Thankfully, OAuth contains a solution for this problem: RSA-SHA1 as defined in section 9.3 of the specification. Unfortunately, it leaves a lot to be desired though. Whereas the rest of the specification is a pleasure to read and very, well, specific, 9.3 contains the following phrase:

It is assumed that the Consumer has provided its RSA public key in a verified way to the Service Provider, in a manner which is beyond the scope of this specification.

Sure. Just specify the (IMHO) useless way using shared secrets and leave out the interesting and IMHO only functional method.

Sure. Transmitting a Public Key is a piece of cake (it’s public after all), but this puts another burden on the writer of the provider documentation and as it’s unspecified, implementors will be forced to amend the existing libraries with custom code to transmit the key.

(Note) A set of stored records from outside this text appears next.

ordered AlSb<sub>0.5</sub>As<sub>0.5</sub> in P-4m2, No. 115 | PET-MAD-S 1.6 (machine-learned potential) | elastic tensor component C<sub>44</sub>: 43.85 GPa
YCu in Pm-3m | DFT (r2SCAN) | mean atomic volume: 21 Å3/atom
WMo<sub>5</sub>C<sub>6</sub> in Amm2, No. 38, -0.5% uniaxial strain along [001] | DFT (PBEsol) | density of states within about 0.4 eV of the Fermi energy: 0.212 states/eV per atom | strain energy: 0.454 meV atom⁻¹ | σ (uniaxial, tension positive): -2.884 GPa
HfSn<sub>3</sub>O<sub>8</sub> in P-42m, No. 111 | PET-OMAD-S (machine-learned potential) | mean atomic volume: 11 Å3/atom
Ga6P5As in Cm | DFT (PBE) | mean atomic volume: 22 Å3/atom
MnSeO4 in Pnma | PBE+U | mean atomic volume: 14 Å3/atom; vs measured: volume = 13.39 Å³/atom (diffraction)
K<sub>4</sub>BeP<sub>2</sub> in R-3m, No. 166 | DFT (PBE) | mean atomic volume: 33 Å3/atom; vs measured: volume = 32.36 Å³/atom (diffraction)
ordered WS<sub>1.5</sub>Se<sub>0.5</sub> in P3m1, No. 156 | GW (G0W0 from LDA) (remark: doubtful) | theoretical electronic band gap: 1.3 eV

Formula, Symmetry, System, Functional, Remark, Result
NaDyO2(10-14), R-3m, against: CdTe, "band alignment (HSE06, as a correction to r²SCAN+rVV10)", about 2.2 eV less on a face of like energy; 4f levels left out, HSE06 valence band offset (hole barrier) from CdTe at the most stable surface -0.10 eV; lower of the HSE06 electron and hole injection barriers from CdTe -0.10 eV
MnSe (manganese selenide), P6_3mc, (10-10) surface, "band alignment (HSE06, as a correction to r²SCAN+rVV10)", about 0.3 eV less on a face of like energy, HSE06 valence band offset (hole barrier) from CdTe at the most stable surface 1.21 eV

Calculated properties

## magnesium gallium sulfide (space group I-4, tetragonal)
r2SCAN results
volume: 22.2 Å^3/atom
expt.: MgGa2S4 (C2/c): volume 20.81 Å³/atom (diffraction)

## Ga4Li3 (space group P-4m2, tetragonal)
r2SCAN results
volume: 15.9 Å^3/atom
DFT results

We ran transition-state theory on PBEsol with r²SCAN+rVV10's prefactor on an isolated Sb adatom on Cu(100) (remark: the same calculation in r2SCAN+rVV10 missed its lab check on barriers) and found that its jump rate per path along the easiest diffusion direction at 25 °C is 4.6 s⁻¹, its jump rate per path along the easiest diffusion direction at 100 °C is 1100 s⁻¹, its jump rate per path along the easiest diffusion direction at 250 °C is 520000 s⁻¹ and its jump rate per path along the easiest diffusion direction at 400 °C is 1.6e+07 s⁻¹.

Simulation summary

Within ωB97X-D3(BJ), gaseous YCl2(NCO)⁺ (doublet, cation of: dichloro(isocyanato)yttrium) is found to have a shortest Y-Cl distance (center to ligand) of 2.357 Å, a longest Y-Cl distance (center to ligand) of 2.443 Å, a Y-N distance of 2.224 Å, a Cl-Y-Cl angle of 117 degrees, a smallest Cl-Y-N angle of 68 degrees and a largest Cl-Y-N angle of 114 degrees. gaseous YCl3(NHMe2)⁻ (doublet, anion of: trichloro(dimethylamine)yttrium) was studied in ωB97X-D3(BJ), where its shortest Y-Cl distance (center to ligand) equals 2.526 Å, its longest Y-Cl distance (center to ligand) equals 2.555 Å, its Y-N distance equals 2.555 Å, its smallest Cl-Y-Cl angle equals 103 degrees, its largest Cl-Y-Cl angle equals 127 degrees and its smallest Cl-Y-N angle equals 78 degrees.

Calculated properties

PBEsol predicts that Ge1 Si1 W1 [I4mm] (remark: without LO-TO splitting) has a highest Γ-point phonon frequency of 373 cm-1.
Calculated properties

Zr$_{2}$NbN$_{3}$ (#164), (10-10) face, 5.6 Å film by GGA-PBEsol -> work function 3.2 eV
Pb, (0001)-oriented slab, about 12 Å thick, with Cd for the outermost Pb by GGA-PBEsol -> work function 3.8 eV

First-principles data

Crystal & Space group & Case & Functional & Result & experiment \\
\hline
Si & #12 & uniaxial strain ε = +2.4% along [100] & Tersoff (force field) & energy difference ΔE with respect to the unstrained lattice 3.920 meV/atom; stress along the uniaxial loading direction (positive for tension) 2.507 GPa & - \\
SnIn$_{2}$Ti$_{12}$Si & #187 & - & r²SCAN & E$_{form}$ -0.29 eV/atom & - \\
Ti$_{2}$ZrPb$_{3}$O$_{9}$ & #99 & under biaxial strain of -1% in the (001) plane & PBEsol & harmonic mean of the directional hole effective masses 0.486 m_0; energy difference ΔE with respect to the unstrained lattice 1.281 meV/atom; mean in-plane normal stress in the tension-positive convention -1.526 GPa & - \\
MoNbS$_{3}$Se & #156 & under biaxial strain of +2.4% in the (0001) plane & PBE+D3(BJ) & atomic volume 19.3 Å^3/atom & - \\
AlCo & #166 & under biaxial strain of -1% in the (0001) plane & LAK & magnetization M 0.74 Bohr magnetons per atom & - \\
Ge & P43212 & +2.4% uniaxial strain along [110] & PBE & lowest Γ-point phonon frequency excluding acoustic modes (imaginary reported as negative) 49.97 cm^-1 & - \\
Al$_{11}$W$_{2}$Ti$_{3}$ & #99 & uniaxial strain ε = -2.4% along [110] & r²SCAN & density of states within about 0.4 eV of the Fermi energy 0.342 states/eV per atom & - \\
hexagonal CdSe & - & - & PBE & atomic volume 29.6 Å^3/atom & volume = 28.05 Å³/atom (diffraction) \\
V2GeO4F2 & Pnma & +2% biaxial strain in the (100) plane, other dimensions held & HSE06 & magnetization M 0.44 Bohr magnetons per atom & - \\
NbNaOH$_{3}$ & #2 & at a pressure of 9 GPa & PBE & density of states within about 0.4 eV of the Fermi energy 0.224 states/eV per atom & - \\
Zn$_{6}$MgO$_{7}$ & #12 & uniaxial strain ε = +2.4% along [010] & PBEsol & energy difference ΔE with respect to the unstrained lattice 3.305 meV/atom; stress along the uniaxial loading direction (positive for tension) 4.619 GPa & - \\
ZrGeO$_{4}$ & #119 & - & r²SCAN & elastic stiffness constant C$_{13}$ 143.7 GPa; elastic stiffness constant C$_{33}$ 271.4 GPa; elastic stiffness constant C$_{44}$ 43.26 GPa; VRH Poisson's ratio 0.359; v$_{L}$ (polycrystal) 7.248 km s⁻¹; transverse wave speed c$_{T}$ in a polycrystalline solid 3.399 km s⁻¹ & - \\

With r2SCAN, we obtain for Sr2CrMoO6 (Fm-3m, no. 225) a calculated band gap of 0.0 eV.
Calculations on ZnSnP2 (P-4m2) with r2SCAN+rVV10 yield a calculated band gap of 0.9 eV. When ZnSnP2 (I-42d) is measured, the band gap is 1.45 eV (298 K).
Q: What does r²SCAN give for Fe5Co2Ni (R3m)?
A: The lattice parameter a is 4.013 angstrom, the c-axis length is 19.71 angstrom, the ρ is 8.259 g/cm³, the mean distance to the closest neighbouring atom is 2.439 angstrom, the shortest Ni–X distance (X in the first shell) is 2.463 angstrom and the distance from Ni to its farthest first-shell neighbor is 2.497 angstrom.

Task: estimate the GGA-PBEsol result for ZnGaAlSe3Te (P1, triclinic).
Answer: lattice parameter a 5.619 angstrom, b 5.638 angstrom, c-axis length 6.762 angstrom, ρ 4.962 g/cm³ and mean distance to the closest neighbouring atom 2.452 angstrom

Computed values

[PBE] ZrSnSSe3, sheet, +3.6% uniaxial strain along the shortest lattice vector, other dimensions fixed (remark: doubtful): workfunction = 6.13 eV
[PBE0@PBE] MoSe2, sheet: electron affinity χ = 3.05 eV
[r2SCAN] In3P2As (P3m1) (remark: without LO-TO splitting): highest optical phonon frequency at Γ = 327 cm-1
[PBE0@PBE] AlGa2N3 (Cc): calculated direct gap E_g,dir = 4.485 eV [observed: AlGa2N3 (alloy, P63mc): band gap 4.09 eV (film, photoluminescence peak)]
[PBE] In5Ga3Se8 (C2): m_h* (harmonic average over directions) = 0.270 m₀
[HSE06] AgLi2N (P4/mmm): calculated band gap = 1.28 eV
[PBE] ScHfCo2 (P4/mmm), P4/mmm order with 33% unlike pairs: crystallographic density D_x = 9.050 g/cm^3, mean nearest-neighbour distance = 2.711 Å
[PBE] 4H-germanium (P6_3/mmc), at a pressure of 1.5 GPa: lattice parameter along the a axis = 4.042 Å, length of lattice vector c = 13.24 Å, crystallographic density D_x = 5.150 g/cm^3, mean nearest-neighbour distance = 2.473 Å, shortest Ge nearest-neighbour distance = 2.470 Å, longest Ge–neighbour distance in the first coordination sphere = 2.493 Å [observed: Ge (4-layer polytype, P63/mmc) at ambient pressure: a = 3.99, c = 13.107 Å (powder X-ray diffraction refinement); Ge (diamond, Fd-3m) at ambient pressure: density 5.3267 g/cm³ (300 K)]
DFT results

compound; symmetry; method; remark; calculated VBM–CBM gap [eV]; expt.
TlDySe2; R-3m; r²SCAN+rVV10; 4f levels left out; 1.43; -
Hf5ZnSn3; P6_3/mcm; r2SCAN; -; 0.00; -
antiperovskite Li3HSe; -; HSE06; -; 4.42; -
Np2Cl8F; P-1; r²SCAN+rVV10; -; 0.05; -
Ti11O14; P-1; HSE06; -; 0.85; -
ordered K1.5Na0.5BeF4; P-3m1; HSE06; -; 9.27; -
Rb3Na2IrO6; C2/m; HSE06; -; 0.90; -
C20H14OS; P2_1/m; HSE06; -; 1.87; -
germanium monophosphide; R-3m; HSE06; -; 0.25; GeP (C2/m): band gap 0.9 eV
Na2LaPuSe4; P2/m; r²SCAN+rVV10; -; 0.99; -
RbAgPo; P6_3/mmc; HSE06; -; 0.46; -
Zr4Co7Ge6; Im-3m; r2SCAN; -; 0.00; -
BiMgZnO4; Imma; HSE06; -; 0.78; -
LiSb3O4Br2; Amm2; HSE06; -; 2.50; -
Ca2CePaP4; P2/m; HSE06; -; 0.75; -
RbV3F9; P6/mmm; HSE06; -; 0.00; -
CuZnSi4O10; P4/ncc; r2SCAN; -; 2.03; -
RaEuHfZrO6; F-43m; HSE06; -; 2.81; -
BaTaSbO6; P-31c; r2SCAN; -; 3.55; -
Ba3Fe2GaO9; P-3m1; r²SCAN+U; -; 0.00; -
NASICON-type magnesium titanium phosphate; -; HSE06; -; 4.35; -
Y4IrCl5; C2/m; HSE06; -; 0.00; -
Ni2PaO6; C2/m; HSE06; -; 0.00; -
Rb2CaHfTe4; P2/m; HSE06; -; 1.00; -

Computed values

Crystal & Symmetry & System & Theory & Remark & Result & measured \\
\hline
(110)-oriented Au$_{3}$Cu$_{2}$ surface & I4/mmm, No. 139 & 6.0 Å film & BEEF-vdW & doubtful: it includes the strain energy of another functional's geometry & surface energy 0.99 J/m2 & Cu0.4Au0.6 (alloy): mean surface energy 0.91 J/m² (1123 K) \\
ZrPdSb & Pnma, No. 62 & - & OFR2 & - & density of states within about 0.4 eV of the Fermi level 0.506 states/eV per atom & - \\
(110)-oriented NbRh surface & Pmma, No. 51 & 6.5 Å film & HSE06 & - & density of states within about 0.2 eV of the Fermi level 0.663 states/eV per atom & - \\
Ba$_{2}$CaS$_{3}$ & P$\bar{3}$m1, No. 164 & Sb at the S position (next to 3 Ba and 3 Ca), 1 in 12 & B3LYP & doubtful & calculated widest gap near the Fermi level 1.156 eV & - \\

vacancy-ordered double perovskite Cs₂ZrCl₆ / r2SCAN+rVV10 / mass per unit volume 3.45 g/cm3 / energy relative to competing phases -161 meV atom⁻¹ / cohesive energy Ec 4.11 eV/atom [measured: density = 3.33 g/cm³ (cubic)]
lanthanum zinc oxide (La₂ZnO₄) (I4/mmm, no. 139) / r2SCAN / mass per unit volume 6.99 g/cm3 / energy relative to competing phases 73 meV atom⁻¹ / cohesive energy Ec 5.98 eV/atom
Rb₄OBr₂ (I4/mmm, no. 139) / r2SCAN / mass per unit volume 3.33 g/cm3 / energy relative to competing phases -2 meV atom⁻¹
GaPH₃Cl (Cm, no. 8) / r2SCAN+D4 / mass per unit volume 2.27 g/cm3 / energy relative to competing phases 73 meV atom⁻¹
First-principles data

crystal	symmetry	case	method	remark	²⁵Mg NQCC [MHz]	spin density integrated over the atom's Voronoi cell [electrons]
MgO	Fm-3m	N on O's site, charge +2, spin 1/2, about C2v symmetry, nucleus: Mg with 6 O at 2.04 to 2.29 Å, 3.06 Å from the atom with the most spin, mean of 2 alike	r2SCAN on HSE06 geometries	this charge is never the stable one	5.98	0.005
Q: What does Stillinger-Weber (force field) give for Cd3HgZnTe5 in Cm?
A: The atomic volume is 33 Å^3/atom.

Task: estimate the DFT (PBEsol) result for the Fe-Co-Ni compound Fe₂CoNi in P2/m.
Answer: atomic volume 11 Å^3/atom

Task: estimate the vdW-DF-cx result for ordered MgS₀.₂₅Se₀.₇₅ in Pm (-1.2% uniaxial strain along [001]).
Answer: atomic volume 26 Å^3/atom

Experiment gives ZnSe (F-43m) a volume of 22.55 Å³/atom (diffraction).
Q: What does r2SCAN meta-GGA give for zinc-blende ZnSe in F-43m?
A: The atomic volume is 23 Å^3/atom.

Q: What does r2SCAN meta-GGA give for titanium germanide (TiGe) in P6₃/mmc?
A: The atomic volume is 18 Å^3/atom.

As measured, unstrained InSb (F-43m) has a volume of 34.12 Å³/atom (diffraction).
Q: What does DFT (PBE) give for indium(III) antimonide (InSb) (+1% uniaxial strain along [110])?
A: The atomic volume is 37 Å^3/atom.

Task: estimate the SevenNet-0 (machine-learned potential) result for iridium platinum nickel silicide (Ir₂PtNiSi₄) in Pm (-3% biaxial strain in the (100) plane).
Answer: atomic volume 14 Å^3/atom

Q: What does DFT (PBEsol) give for Li2FeNi3O8 in R-3m (+3% uniaxial strain along [0001]) (remark: doubtful)?
A: The atomic volume is 9 Å^3/atom.

In the lab, unstrained NiSi (Pnma) shows a volume of 12.10 Å³/atom (diffraction).
Q: What does DFT (PBEsol) give for MnP-type nickel monosilicide in Pnma (-1.6% biaxial strain in the (010) plane)?
A: The atomic volume is 12 Å^3/atom.

Q: What does r2SCAN meta-GGA give for potassium indium hafnium oxide (KInHf₂O₆) in P4/mmm (at 5 GPa)?
A: The atomic volume is 13 Å^3/atom.

Task: estimate the PET-OMat-S (machine-learned potential) result for As₂NbP₂W in Cm (+3% uniaxial strain along [001]).
Answer: atomic volume 17 Å^3/atom

Experiment gives TaGa3 (I4/mmm) at ambient pressure a volume of 16.05 Å³/atom (diffraction).
Q: What does DFT (PBE) give for the Ta-Ga compound TaGa₃ in I4/mmm (at 9 GPa)?
A: The atomic volume is 15 Å^3/atom.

BaLa₄InN₄(0 1 0) in #65 / DFT-PBE / surface energy 0.1 J/m²
Th₂SbN₂(1 0 1) in #139 / DFT (r2SCAN) / work function 4.0 eV
NaCa₅TaO₈ in #71 / DFT (r2SCAN) / density 4.15 g/cm³ / energy above competing phases 6 meV/atom / cohesive energy 5.95 eV/atom
Li2CeP2 in P-3m1, face: (0 0 1) / DFT (r2SCAN) / share of the equilibrium shape on {0001} 39 %
tetragonal NbO(PO₄) / DFT (r2SCAN) / density 4.00 g/cm³ / cohesive energy 6.12 eV/atom
LaNiAl(11-21) in #189, spin-unpolarized / DFT (r2SCAN) / surface energy 1.1 J/m²
NaVN2 in I-42d / DFT (r2SCAN) / calculated band gap 1.8 eV
ThIrSi₃ in #107 / DFT (r2SCAN) / density 9.54 g/cm³ / energy above competing phases -13 meV/atom / cohesive energy 6.26 eV/atom / states at Fermi level 0.35 per eV per atom
{Ca10Y2}[Al3Sc3Mg2](Si12)O48:Ce / ΔSCF with PBEsol / emission energy 2.318 eV
YRh₅(10-10) in #191 / r²SCAN+rVV10 / surface energy 2.2 J/m²
KBa₄B₃N₆ in #166, site: Ba2 / an estimate of the light of Eu²⁺ (r²SCAN+U ΔSCF and a learned potential's force constants, scaled to measurement) / estimated energy of Eu²⁺'s 5d-4f emission 1.96 eV
alpha-Zn₃(BO₃)(PO₄) / DFT-PBEsol / volume 11 Å³ per atom [experiment: volume = 10.90 Å³/atom (diffraction)]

Also I’m unclear on header size limitations. As the server needs to know what public key was used for signature (oauth_consumer_key), it must be sent on each requests. While manually generated public token can be small, a public key certainly isn’t. Is there a size-limit for HTTP-headers? I’ll have to check that.

I could just transmit the key ID (the key is known on the server) or the key fingerprint as the consumer key, but is that following the standard? I didn’t see this documented anywhere and examples in the wild are very scarcely implemented.

Well… as usual, the better solution just requires more work and I can live with that, especially considering as, for now, I’ll be the person to write both server and client, but I feel the upcoming pain, should third party consumers decide to hook up with that provider.

If you ask me what I would have done in the footsteps of the OAuth guys, I would only have specified RSA-SHA1 (and maybe PLAINTEXT) and not even bothered with HMAC-SHA1. And I would have specified a standard way for public key exchange between consumer and provider.

Now the train has left and everyone interested in creating a really secure (and convenient – at least for the provider) solution will be left with more work and not standardized methods.